The TOTAL DEBT RATIO for Company A is .70 and the TIMES INTEREST EARNED RATIO for Company A is .70 for the year.
The TOTAL DEBT RATIO for Company B is .75 and the TIMES INTEREST EARNED RATIO for Company B is 30 for the year.
The TOTAL DEBT RATIO for Company C is .65 and the TIMES INTEREST EARNED RATIO for Company C is 1 for the year.
The Current Ratio for Company A is 1 for the year. The Current Ratio for Company B is 1 for the year. The Current Ratio for Company C is 1 for the year.
Assume that you only have enough money to lend to one company.

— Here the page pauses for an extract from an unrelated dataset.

Simulation summary

We ran DFT-HSE06 on MgMoO₄ (C2/c) (remark: doubtful) and found that its hole mass (harmonic mean over directions) is 1.441 m_e.

When Cd₄Hg₂S₂SeTe₃ (Cm) (cell parameters taken from Hg₂Zn₄S₂Te₃Se) is calculated with DFT (LDA) (remark: doubtful: a control may not isolate what it is meant to, or may not be quite as described), the calculated band gap is 0.00 eV.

Which company would you lend to?
A) Company A
B) Company B
C) Company C
D) You are indifferent amongst Company A and Company B and Company C.

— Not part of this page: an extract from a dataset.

First-principles data

At the PBEsol+DMFT level, TaMn2Co3 (Cmmm, #65) shows a largest persistent d-electron local moment in the paramagnet of 3.476 μ_B and an instantaneous d-shell moment (maximum over sites) of 3.644 μ_B.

antipolar orthorhombic (Pbca) Hf0.5Zr0.5O2 with Ga on 6.25% of the cation sites and compensating vacancies on 1.56% of the O sites, clamped to the polar phase's (111) plane at -2% biaxial strain, in its own lowest orientation, one quasi-random Hf15Zr15Ga2O63 cell by r2SCAN+rVV10 (remark: not checked against measurements) -> shortest edge of the pseudocubic cell 4.965 Å, middle edge of the pseudocubic cell 5.030 Å, longest edge of the pseudocubic cell 5.188 Å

Now for all 3 companies we have 3 ratios:
We will compare one ratio at a time:
1. Total Debt Ratio
For Company A it is 0.7 Company B it is 0.75 and Company C it is 0.65. So the best is of Company C as it has least debt with respect to its total assets. But this does not decide everything. It has lower debt but we also need to see the earning capacity
2. Times Interest Earned Ratio
For Company A it is 0.7 and Company B it is 30 and Company C has 0.65 As we know Times Interest Earned Ratio is the ratio of EBIT (Earnings before interest and Tax) to Total Interest Payable. So if a Company has a ratio higher than 1 than it has earned more EBIT than the Interest Payable. So ratio of 1 means that the interest payable and EBIT are equal thus company would only pay to bank but won't make any profits. Even for ratio of 0.7 it means that the company has EBIT which is 70% of debt payment which means it will default on loans.So the best is of Company B.
3. Current Ratio
The ratio is same for all the companies thus we would be indifferent for the all three. As we know current ratio means that the current assets are enough to pay current liabilities.
From all three ratios Times Interest Earned Ratio is most important as Banker as we provide loan to earn interest only Company B can repay it properly. So Option B is correct.